(Document section begins)
09 januari 2017

Mark Manders #4














Mark Manders’s studio in Ronse, Belgium, 2016.

"....
The artist led me through the various spaces of his labyrinthine studio, a former fabric-manufacturing factory, where the artist has lived for 11 years. Room after room, we moved through the various steps taken to create each sculpture, beginning in the artist’s library and drawing room where the brainstorming, research, and sketching takes place. The space was filled with models of his sculptures, maquettes of furniture, and drawings scattered about the floor, everything strewn haphazardly as if created hastily before moving on to the next idea. In fact, Manders’s entire studio was filled with objects that appeared ready to be deployed, containing a dynamism that reflected not only the artist’s boyish energy, but also the nature of the object’s tentative status: appearing cracked, overstuffed, fragile, discarded. Manders revealed that he thinks through his concepts over many years and keeps early drawings and models within his daily encounter in the event that he has time to realize one of his unexecuted project ideas. Each drawing is a visual reminder for Manders, and for me, a peek into the inner workings of his mind and the memories that occupy it.
....
After touring what must have been about ten different rooms within his massive studio complex, Manders drove me to the foundry where his sculptures are being produced: Art Casting in Oudenaarde, Belgium. (The internationally renowned foundry—just 20 minutes away by car—works with high-profile artists from around the world, and for this reason it insists on confidentiality with a no-photography policy.) Manders excitedly toured me through the facility, explaining that the lost-wax method employed there has been used since ca. 4500–3500 BCE. Art Casting has perfected the craft, with 50 to 60 employees who specialize in the various aspects of this technique. They also use the most receptive combination of liquid silicone and a catalyst that is able to produce a perfect negative of the original model—so detailed that it can capture fingerprints—and also imports the highest quality bronze from the US. It was a fascinating place.
....
Finally, I learned the ultimate stage in Manders’s process, and one of the most mystifying: the application of paint. We visited his second studio where three assistants were painting two large bronze sculptures. In order to access all sides of the massive sculptures, the team uses heavy-duty lifts to suspend the 1.5-ton sculptures in air. The painting process takes about two weeks and includes seven layers of paint. During one step the assistant actually removes paint to give the appearance that the sculpture is worn and, in another, uses a dry brush technique to gently graze the uneven surface so that pigment is only applied to the raised parts of the piece. After an exhaustive journey to their final bronze state, the sculptures return to their original models’ clay-like, fragile appearance—however, now, ready to endure the test of time.
...."
(bron: Walker Art Center, foto's: Misa Jeffereis)
(Document section ends)
## About this exercise
Which three kinds of things does the text on Mark Manders's studio say filled the space of the library and drawing room?
(Given material begins)
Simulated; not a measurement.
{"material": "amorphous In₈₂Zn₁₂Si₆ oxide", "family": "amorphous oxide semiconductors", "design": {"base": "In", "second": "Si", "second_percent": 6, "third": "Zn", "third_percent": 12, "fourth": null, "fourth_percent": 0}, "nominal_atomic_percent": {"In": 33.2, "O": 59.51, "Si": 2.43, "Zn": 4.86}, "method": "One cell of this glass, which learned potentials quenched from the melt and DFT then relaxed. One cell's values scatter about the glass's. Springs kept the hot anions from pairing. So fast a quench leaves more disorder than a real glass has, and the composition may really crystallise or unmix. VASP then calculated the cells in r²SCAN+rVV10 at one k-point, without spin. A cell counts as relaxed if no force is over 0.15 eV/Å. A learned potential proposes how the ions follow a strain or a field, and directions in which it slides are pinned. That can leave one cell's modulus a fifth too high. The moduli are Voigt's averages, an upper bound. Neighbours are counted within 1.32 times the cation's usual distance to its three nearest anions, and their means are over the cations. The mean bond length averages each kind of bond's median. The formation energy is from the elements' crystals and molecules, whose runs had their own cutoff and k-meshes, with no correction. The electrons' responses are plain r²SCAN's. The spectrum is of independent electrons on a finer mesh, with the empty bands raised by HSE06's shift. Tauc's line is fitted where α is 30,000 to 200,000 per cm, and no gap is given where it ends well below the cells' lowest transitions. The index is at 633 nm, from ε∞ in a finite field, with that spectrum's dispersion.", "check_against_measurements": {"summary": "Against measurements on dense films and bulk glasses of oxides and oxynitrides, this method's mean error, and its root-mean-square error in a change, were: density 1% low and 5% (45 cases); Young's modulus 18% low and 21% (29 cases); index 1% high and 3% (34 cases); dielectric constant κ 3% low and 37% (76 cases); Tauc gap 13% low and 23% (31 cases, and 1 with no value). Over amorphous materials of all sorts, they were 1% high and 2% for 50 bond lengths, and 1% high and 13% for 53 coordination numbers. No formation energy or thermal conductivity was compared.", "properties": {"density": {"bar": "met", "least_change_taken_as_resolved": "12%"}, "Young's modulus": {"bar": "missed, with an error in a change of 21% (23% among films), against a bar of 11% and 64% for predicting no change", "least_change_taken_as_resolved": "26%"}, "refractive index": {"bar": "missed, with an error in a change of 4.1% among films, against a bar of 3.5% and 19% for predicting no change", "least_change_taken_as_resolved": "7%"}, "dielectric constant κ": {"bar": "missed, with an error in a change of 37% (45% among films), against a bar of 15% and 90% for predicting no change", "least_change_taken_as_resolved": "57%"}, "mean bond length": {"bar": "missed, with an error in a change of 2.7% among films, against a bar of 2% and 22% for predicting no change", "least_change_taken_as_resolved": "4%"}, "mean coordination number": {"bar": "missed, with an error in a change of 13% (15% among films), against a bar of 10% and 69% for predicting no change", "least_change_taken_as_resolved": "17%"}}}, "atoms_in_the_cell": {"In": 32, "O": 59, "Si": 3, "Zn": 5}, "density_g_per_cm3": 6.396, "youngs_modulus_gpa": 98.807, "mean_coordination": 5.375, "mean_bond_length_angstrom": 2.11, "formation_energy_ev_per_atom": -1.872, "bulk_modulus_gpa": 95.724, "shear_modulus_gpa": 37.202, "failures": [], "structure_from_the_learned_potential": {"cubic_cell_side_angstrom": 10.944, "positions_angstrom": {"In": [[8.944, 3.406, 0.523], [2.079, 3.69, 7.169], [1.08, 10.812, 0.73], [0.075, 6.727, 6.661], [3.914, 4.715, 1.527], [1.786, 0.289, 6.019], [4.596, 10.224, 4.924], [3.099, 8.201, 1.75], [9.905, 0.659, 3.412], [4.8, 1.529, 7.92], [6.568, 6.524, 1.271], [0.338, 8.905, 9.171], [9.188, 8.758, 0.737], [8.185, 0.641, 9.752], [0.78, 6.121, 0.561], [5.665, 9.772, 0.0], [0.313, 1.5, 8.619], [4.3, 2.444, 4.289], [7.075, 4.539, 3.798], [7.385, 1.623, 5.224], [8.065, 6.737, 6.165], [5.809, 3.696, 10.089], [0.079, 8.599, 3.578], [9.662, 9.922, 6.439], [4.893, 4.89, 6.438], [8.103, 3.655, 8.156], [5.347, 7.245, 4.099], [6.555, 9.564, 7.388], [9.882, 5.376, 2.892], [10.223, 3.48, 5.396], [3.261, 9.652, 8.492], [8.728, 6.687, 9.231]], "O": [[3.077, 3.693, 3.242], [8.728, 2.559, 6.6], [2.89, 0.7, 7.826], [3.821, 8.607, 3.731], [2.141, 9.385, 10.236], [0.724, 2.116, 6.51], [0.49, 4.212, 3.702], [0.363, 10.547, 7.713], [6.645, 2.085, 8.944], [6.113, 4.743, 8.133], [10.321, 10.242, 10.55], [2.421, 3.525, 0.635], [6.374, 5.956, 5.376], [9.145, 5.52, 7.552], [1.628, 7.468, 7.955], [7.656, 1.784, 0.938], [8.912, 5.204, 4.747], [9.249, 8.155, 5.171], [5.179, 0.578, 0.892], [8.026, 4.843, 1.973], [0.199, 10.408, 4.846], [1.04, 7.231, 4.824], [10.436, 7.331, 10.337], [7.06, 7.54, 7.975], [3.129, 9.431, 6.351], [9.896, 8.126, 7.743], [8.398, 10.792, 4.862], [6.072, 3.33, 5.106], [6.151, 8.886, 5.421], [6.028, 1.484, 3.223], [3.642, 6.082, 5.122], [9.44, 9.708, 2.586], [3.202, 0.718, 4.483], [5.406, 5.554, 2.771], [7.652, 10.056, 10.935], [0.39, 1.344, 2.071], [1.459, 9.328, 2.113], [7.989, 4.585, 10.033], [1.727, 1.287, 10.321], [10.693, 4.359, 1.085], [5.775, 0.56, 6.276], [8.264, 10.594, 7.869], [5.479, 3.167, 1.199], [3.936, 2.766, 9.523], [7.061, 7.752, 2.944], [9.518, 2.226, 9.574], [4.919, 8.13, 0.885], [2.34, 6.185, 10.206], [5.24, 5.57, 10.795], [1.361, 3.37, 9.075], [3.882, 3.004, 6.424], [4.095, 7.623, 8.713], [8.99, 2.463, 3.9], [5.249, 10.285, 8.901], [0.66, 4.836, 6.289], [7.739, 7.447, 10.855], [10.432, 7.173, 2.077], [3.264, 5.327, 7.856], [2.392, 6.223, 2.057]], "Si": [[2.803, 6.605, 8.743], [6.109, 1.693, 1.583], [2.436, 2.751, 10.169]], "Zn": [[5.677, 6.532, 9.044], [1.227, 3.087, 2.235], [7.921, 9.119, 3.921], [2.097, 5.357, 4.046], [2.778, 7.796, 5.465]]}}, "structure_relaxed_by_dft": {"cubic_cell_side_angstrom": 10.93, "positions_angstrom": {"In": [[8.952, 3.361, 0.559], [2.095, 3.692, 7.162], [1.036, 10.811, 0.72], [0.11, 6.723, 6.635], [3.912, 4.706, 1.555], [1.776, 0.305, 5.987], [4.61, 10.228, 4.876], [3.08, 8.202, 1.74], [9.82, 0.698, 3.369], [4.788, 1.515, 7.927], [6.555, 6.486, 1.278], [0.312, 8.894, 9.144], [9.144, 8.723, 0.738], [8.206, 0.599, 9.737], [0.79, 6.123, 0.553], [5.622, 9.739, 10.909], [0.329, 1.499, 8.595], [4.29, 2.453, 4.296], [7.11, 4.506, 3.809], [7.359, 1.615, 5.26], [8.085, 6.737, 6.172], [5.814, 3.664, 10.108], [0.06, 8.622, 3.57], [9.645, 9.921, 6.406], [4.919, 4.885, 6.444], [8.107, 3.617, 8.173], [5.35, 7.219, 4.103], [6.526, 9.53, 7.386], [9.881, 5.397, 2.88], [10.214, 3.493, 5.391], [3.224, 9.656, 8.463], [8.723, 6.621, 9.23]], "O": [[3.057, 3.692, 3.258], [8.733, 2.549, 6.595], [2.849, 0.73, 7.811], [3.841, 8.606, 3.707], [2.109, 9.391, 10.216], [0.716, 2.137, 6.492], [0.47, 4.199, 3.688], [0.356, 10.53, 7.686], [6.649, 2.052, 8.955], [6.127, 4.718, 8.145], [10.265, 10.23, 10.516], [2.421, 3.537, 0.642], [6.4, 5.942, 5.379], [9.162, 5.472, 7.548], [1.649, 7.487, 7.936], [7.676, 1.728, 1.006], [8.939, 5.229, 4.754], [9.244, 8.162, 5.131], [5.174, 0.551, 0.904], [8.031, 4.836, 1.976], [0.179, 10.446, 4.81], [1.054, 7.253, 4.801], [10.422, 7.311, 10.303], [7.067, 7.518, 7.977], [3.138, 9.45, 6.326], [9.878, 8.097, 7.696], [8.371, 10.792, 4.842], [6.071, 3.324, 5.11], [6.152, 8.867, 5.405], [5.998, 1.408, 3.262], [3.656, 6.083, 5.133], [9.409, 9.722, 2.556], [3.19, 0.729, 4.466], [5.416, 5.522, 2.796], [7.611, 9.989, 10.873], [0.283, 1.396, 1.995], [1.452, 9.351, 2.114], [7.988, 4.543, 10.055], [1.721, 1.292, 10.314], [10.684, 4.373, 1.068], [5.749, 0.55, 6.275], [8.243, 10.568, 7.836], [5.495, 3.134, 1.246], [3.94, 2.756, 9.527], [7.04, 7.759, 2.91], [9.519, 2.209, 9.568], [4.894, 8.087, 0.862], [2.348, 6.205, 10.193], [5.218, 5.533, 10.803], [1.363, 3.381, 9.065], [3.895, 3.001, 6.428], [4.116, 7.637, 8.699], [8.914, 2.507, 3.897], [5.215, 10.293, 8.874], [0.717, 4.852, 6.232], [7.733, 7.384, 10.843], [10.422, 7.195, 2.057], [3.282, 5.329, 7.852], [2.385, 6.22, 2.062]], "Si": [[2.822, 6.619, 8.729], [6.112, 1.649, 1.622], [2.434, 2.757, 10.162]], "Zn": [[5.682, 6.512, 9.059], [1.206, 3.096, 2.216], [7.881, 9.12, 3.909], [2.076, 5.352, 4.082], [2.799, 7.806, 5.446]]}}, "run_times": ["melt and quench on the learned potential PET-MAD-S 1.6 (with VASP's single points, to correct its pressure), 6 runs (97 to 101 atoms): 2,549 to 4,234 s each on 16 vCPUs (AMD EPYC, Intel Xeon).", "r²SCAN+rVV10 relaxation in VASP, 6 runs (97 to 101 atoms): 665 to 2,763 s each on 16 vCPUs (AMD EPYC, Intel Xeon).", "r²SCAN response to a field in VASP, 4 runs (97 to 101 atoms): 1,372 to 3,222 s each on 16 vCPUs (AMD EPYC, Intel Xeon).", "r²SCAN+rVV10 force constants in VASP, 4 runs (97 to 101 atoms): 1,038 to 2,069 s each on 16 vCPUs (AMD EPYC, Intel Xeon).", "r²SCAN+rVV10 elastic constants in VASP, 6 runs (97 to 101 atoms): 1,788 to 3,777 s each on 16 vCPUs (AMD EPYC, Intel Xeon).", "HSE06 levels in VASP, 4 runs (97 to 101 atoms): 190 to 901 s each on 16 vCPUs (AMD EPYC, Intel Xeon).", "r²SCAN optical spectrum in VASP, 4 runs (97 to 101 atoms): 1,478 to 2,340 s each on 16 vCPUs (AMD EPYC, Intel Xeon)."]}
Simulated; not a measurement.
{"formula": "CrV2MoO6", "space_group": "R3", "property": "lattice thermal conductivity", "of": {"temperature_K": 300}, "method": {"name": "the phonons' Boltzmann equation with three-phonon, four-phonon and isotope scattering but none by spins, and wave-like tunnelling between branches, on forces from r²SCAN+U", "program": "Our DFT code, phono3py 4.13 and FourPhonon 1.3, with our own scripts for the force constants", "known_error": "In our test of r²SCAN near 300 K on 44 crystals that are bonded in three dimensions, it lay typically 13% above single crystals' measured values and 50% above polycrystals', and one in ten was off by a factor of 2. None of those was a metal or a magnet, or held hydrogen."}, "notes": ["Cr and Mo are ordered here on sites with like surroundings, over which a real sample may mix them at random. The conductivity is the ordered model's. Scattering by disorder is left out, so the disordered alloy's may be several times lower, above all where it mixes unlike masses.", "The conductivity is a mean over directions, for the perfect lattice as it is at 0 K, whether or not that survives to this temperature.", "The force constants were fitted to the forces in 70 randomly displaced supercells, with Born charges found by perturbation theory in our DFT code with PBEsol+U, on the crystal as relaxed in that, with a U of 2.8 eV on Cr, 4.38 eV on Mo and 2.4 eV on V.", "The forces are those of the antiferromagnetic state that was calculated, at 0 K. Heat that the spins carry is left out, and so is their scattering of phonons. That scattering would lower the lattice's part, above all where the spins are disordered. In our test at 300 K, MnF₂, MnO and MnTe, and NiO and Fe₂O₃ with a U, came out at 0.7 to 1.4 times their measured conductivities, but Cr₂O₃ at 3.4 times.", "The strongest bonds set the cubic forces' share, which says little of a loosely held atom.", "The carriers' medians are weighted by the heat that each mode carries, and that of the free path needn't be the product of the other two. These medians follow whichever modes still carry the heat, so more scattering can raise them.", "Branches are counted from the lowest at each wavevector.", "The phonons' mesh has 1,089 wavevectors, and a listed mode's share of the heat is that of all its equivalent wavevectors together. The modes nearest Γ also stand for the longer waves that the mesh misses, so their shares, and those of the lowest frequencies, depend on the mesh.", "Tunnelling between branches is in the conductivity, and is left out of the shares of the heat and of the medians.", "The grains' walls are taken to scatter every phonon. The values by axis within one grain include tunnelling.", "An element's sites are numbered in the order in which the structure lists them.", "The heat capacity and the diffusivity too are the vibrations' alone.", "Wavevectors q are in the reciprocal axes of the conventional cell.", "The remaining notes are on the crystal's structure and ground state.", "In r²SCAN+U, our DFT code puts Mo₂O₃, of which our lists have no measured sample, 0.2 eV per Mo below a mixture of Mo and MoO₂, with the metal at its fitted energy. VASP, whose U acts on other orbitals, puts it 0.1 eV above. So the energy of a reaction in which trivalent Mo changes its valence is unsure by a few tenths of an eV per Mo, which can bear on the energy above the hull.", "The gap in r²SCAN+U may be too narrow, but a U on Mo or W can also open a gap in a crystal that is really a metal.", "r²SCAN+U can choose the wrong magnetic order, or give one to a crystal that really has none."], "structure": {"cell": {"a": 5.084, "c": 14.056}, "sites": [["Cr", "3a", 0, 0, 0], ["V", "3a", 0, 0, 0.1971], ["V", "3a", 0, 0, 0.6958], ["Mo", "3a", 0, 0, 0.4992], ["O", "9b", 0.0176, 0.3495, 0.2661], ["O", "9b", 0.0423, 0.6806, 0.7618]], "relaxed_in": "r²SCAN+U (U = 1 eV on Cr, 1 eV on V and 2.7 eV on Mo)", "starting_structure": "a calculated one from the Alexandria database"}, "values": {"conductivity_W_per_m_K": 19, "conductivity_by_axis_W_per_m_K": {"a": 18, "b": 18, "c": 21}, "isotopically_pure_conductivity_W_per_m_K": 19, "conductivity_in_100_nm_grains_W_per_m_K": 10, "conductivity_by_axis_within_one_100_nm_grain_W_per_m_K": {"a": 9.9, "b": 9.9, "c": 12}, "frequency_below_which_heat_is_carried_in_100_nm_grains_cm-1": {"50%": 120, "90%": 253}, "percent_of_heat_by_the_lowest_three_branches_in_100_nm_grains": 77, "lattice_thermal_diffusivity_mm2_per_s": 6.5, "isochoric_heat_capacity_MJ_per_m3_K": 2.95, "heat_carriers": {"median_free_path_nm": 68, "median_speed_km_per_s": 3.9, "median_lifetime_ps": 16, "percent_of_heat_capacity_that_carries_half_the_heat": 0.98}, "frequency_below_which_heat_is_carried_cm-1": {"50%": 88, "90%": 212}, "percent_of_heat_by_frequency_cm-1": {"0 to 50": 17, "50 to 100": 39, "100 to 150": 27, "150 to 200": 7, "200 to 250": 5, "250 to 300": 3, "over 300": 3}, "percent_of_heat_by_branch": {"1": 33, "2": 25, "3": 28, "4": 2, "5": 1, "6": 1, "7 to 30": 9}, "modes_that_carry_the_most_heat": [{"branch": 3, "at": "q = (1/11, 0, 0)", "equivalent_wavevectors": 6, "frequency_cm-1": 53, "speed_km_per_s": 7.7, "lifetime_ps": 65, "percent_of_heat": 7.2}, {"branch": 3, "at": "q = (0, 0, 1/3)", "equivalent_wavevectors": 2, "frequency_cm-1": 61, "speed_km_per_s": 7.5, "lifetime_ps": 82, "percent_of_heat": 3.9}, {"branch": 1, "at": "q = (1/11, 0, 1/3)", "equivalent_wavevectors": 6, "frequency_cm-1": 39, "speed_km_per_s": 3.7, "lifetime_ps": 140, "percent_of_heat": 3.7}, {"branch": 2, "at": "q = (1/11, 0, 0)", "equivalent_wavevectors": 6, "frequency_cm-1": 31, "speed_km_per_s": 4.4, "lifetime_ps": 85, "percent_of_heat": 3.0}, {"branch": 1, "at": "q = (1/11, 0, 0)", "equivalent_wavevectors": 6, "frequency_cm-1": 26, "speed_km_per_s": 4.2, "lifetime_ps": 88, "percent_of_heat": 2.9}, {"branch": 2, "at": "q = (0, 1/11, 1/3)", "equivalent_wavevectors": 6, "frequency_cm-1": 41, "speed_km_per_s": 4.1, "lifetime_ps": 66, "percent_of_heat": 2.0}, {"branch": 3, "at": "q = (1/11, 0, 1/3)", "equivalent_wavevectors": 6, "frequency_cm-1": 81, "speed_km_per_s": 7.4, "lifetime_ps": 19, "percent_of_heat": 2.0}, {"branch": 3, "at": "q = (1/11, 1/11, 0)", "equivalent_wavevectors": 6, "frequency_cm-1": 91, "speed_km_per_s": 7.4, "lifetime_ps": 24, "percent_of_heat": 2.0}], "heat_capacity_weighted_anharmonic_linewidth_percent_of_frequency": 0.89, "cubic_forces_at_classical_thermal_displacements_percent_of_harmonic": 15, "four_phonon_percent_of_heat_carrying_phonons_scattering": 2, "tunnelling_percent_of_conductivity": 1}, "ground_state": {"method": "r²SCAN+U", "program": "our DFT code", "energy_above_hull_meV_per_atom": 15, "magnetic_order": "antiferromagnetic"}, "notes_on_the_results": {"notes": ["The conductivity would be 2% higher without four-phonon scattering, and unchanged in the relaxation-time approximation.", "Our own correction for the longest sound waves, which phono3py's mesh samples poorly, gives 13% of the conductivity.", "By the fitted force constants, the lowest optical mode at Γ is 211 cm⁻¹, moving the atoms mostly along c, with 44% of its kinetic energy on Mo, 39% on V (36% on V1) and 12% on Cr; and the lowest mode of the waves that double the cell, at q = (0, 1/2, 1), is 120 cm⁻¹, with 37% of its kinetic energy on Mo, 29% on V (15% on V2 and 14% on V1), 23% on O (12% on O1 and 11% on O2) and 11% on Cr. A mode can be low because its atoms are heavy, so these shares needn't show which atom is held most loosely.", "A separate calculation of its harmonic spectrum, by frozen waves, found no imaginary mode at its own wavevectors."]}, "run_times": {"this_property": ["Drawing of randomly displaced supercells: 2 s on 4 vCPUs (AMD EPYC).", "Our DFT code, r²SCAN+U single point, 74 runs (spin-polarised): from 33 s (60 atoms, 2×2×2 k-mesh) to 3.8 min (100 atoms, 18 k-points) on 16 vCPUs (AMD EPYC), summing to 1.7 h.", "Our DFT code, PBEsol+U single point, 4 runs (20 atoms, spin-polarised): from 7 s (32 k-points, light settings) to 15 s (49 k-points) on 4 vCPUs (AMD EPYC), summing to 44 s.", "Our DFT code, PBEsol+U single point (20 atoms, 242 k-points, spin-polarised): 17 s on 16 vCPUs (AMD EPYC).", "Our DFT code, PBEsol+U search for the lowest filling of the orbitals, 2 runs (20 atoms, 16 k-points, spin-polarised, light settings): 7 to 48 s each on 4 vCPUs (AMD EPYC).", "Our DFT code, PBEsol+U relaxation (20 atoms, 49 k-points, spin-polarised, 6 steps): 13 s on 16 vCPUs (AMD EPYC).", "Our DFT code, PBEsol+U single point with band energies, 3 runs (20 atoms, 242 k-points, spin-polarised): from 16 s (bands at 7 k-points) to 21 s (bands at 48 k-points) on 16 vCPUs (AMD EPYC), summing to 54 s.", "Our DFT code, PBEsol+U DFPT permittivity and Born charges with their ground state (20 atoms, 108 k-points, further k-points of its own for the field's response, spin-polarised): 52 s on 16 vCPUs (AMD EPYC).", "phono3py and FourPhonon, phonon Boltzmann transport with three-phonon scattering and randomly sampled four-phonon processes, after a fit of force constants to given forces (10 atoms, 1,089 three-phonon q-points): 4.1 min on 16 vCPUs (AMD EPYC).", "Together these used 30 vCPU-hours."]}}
(Given material ends)
## Answer space
- Models of his sculptures
- Maquettes of furniture
- Drawings scattered about the floor